Things at the Aug. 6 meeting of the Board did not go the way they should have, she said.  “As chair of the Fluvanna County Board of Supervisors, it’s my responsibility to make sure that our meetings…[are conducted] in an orderly manner,” she read from a statement.  Several citizens were “called out” by name, she said, which is contrary to the Board’s policy.  “And we as the Board of Supervisors…should not be calling out names,” she continued.  “As chair of this Board I apologize to those individuals whose names were called out, and I apologize to the citizens that were sitting here in this courtroom at our last meeting.  And I would hope my fellow Board members sitting here are in agreement.”

Despite Booker’s apology, four citizens still had some points to make.  Carolyn Talley, Mary Tilman, and Judy Mickelson expressed their displeasure that the Board approved the controversial development known as Poplar Ridge over the spoken wishes of the majority of the citizens in attendance at the Aug. 6 meeting.  Tilman in particular took issue with the tone of the meeting, which grew contentious at times.  “I hope there will never again be a meeting like that,” she said.  “It made me feel like I was at a Judge Judy program.”

Al Talley told supervisors that they all should have explained the reasons for their votes.  “We only see one side of the picture,” he said.  “We count on you to see the pros and the cons and to weigh those issues and to come to a fair conclusion for your vote, and we expect – and I think we’re entitled – to hear your reasons when a vote is so important to the county.  Instead of good reasons I have to say we got a cheap show.”

After public comments, the focus turned to the future of the Town of Columbia.  Mayor John Hammond and the town council are seeking to dissolve the town’s charter and have been advocating a referendum so that the town residents can decide the matter.  But because this sort of referendum is considered a special election, even if it occurs on Election Day, special restrictions come into play, and the town missed the deadline to have the issue on the ballot this November.

So town attorney Jessica Phillips asked the Board to approve a resolution petitioning the circuit court to order a special election for Columbia.  Phillips told supervisors that she prefers March or April 2015 for the referendum; citizen Melissa Kenney asked that the election be held concurrently with the November 2015 general election.  Ultimately, the date of this election will be set by a circuit court judge in consultation with the town.

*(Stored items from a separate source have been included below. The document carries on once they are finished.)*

Experimental results

Task: give the experimental result for FeCl2(H2O)2 (relative to alpha-Fe, for Fe, 298 K).
Answer: isomer shift 1.03 mm/s

Q: What isomer shift has been measured for Fe3O4 (Fd-3m, spinel, against alpha-Fe at RT; A-site Fe3+, surface layers of bulk sample, for Fe)?
A: 0.27 mm/s.

Task: give the experimental result for TmFe4B (against alpha-Fe, 2c site, for Fe, 77 K).
Answer: isomer shift -0.07 mm/s

Q: What isomer shift has been measured for Te (dilute Au impurity in host (197Pt-doped), relative to Au metal, for Au, 4.2 K)?
A: 1.9 mm/s.

Task: give the experimental result for Mg2Al3.8Fe0.2Si5O18 (cordierite, relative to metallic iron; Fe2+ doublet, hydrothermally grown, nominal composition, for Fe, 298 K).
Answer: isomer shift 1.19 mm/s

Task: give the experimental result for Fe3(PO4)2(H2O)8 (vivianite, vs room-temperature alpha-Fe; Fe2+ at M2; second natural sample, partly oxidised, for Fe, 298 K).
Answer: isomer shift 1.23 mm/s

Q: What isomer shift has been measured for EuZn5 (relative to EuF3/SmF3, 151Eu 21.6 keV, for Eu, 4.2 K)?
A: -10 mm/s.

Q: What isomer shift has been measured for FeH (ε' (dhcp), against 57Co:Rh source at 4.2 K, hexagonal (h) site, for Fe, 4.2 K)?
A: 0.364 mm/s.

Q: What isomer shift has been measured for EuO (Eu2+, against Eu2O3, for Eu, 4 K)?
A: -12.1 mm/s.

Task: give the experimental result for EuTe (151Eu, Eu2+, against Eu2O3, for Eu, 298 K).
Answer: isomer shift -12.87 mm/s

Q: What isomer shift has been measured for FeOOH (lepidocrocite, relative to alpha-Fe, for Fe, 297 K)?
A: 0.38 mm/s.

Q: What isomer shift has been measured for FeNi2S4 (thiospinel, centre shift vs Fe, octahedral Fe2+, for Fe, 298 K)?
A: 0.29 mm/s.

Q: What isomer shift has been measured for Ir (193Ir, against Os source, for Ir, 4.2 K)?
A: 0.6 mm/s.

Task: give the experimental result for Y2Fe14B (8j2 site, vs 57Co in Pd source, for Fe, 298 K).
Answer: isomer shift -0.11 mm/s

Q: What isomer shift has been measured for CuAgCdSnS4 (relative to BaSnO3 source, for Sn)?
A: 1.31 mm/s.

Task: give the experimental result for NdCo12B6 (against alpha-Fe foil, 18h site, doped with 0.5 wt% 57Fe, for Fe, 298 K).
Answer: isomer shift 0.1 mm/s

Task: give the experimental result for NpAl2 (Fd-3m, cubic Laves phase, relative to NpO2, for Np, 4.2 K).
Answer: isomer shift 5.7 mm/s

Q: What isomer shift has been measured for Yb (relative to TmAl2, for Yb, 4.2 K)?
A: -0.095 mm/s.

Task: give the experimental result for Fe2(SO4)3 (monoclinic, relative to α-iron foil, Fe(1) site, for Fe, 4.2 K).
Answer: isomer shift 0.55 mm/s

Task: give the experimental result for EuS (153Eu 97-keV transition, relative to Eu2O3, for Eu, 4.2 K).
Answer: isomer shift 15 mm/s

Q: What isomer shift has been measured for Na2TeO3 (relative to I-125 in Cu source, for Te)?
A: 0.22 mm/s.

Q: What isomer shift has been measured for FeSiO3 (P21/c, powder, clinoferrosilite, M1 site, Fe2+, relative to alpha-Fe, for Fe, 298 K)?
A: 1.174 mm/s.

Q: What isomer shift has been measured for NpNi2 (Fd-3m, cubic Laves phase, relative to NpO2, for Np, 4.2 K)?
A: -11 mm/s.

Q: What isomer shift has been measured for EuBa2Fe0.03Cu2.97O7 (powder, against natural iron; doublet A, gamma ray perpendicular to c, for Fe, 77 K)?
A: 0.12 mm/s.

County Attorney Fred Payne articulated a key issue facing Columbia.  “The problem with trying to revitalize the town – the issue is the zoning ordinance,” he said.  The town can’t put in zoning, he said, because by law they would then have to create a Board of Zoning Appeals.  They tried to create one, he said, but no one was willing to serve on it.  “The situation is not going to get better,” he said.  “In my opinion, delay in this case is not beneficial.”

In other matters:

Joel DeNunzio, residency administrator for the Virginia Department of Transportation, informed the Board that construction ought to begin next spring on the improvements to the intersection of Rt. 53 and Rt. 618.  He expects construction on the intersection of Rts. 53 and 15 to begin in late 2016.


County Administrator Steve Nichols presented a certificate of commendation to Mary Weaver, clerk to the Board of Supervisors, who is leaving to take a position with the Virginia Department of Forestry.  “That’s bad [news] for us but good for the state,” said Nichols.  “Mary has been an incredibly important part of county operations for ten years now.”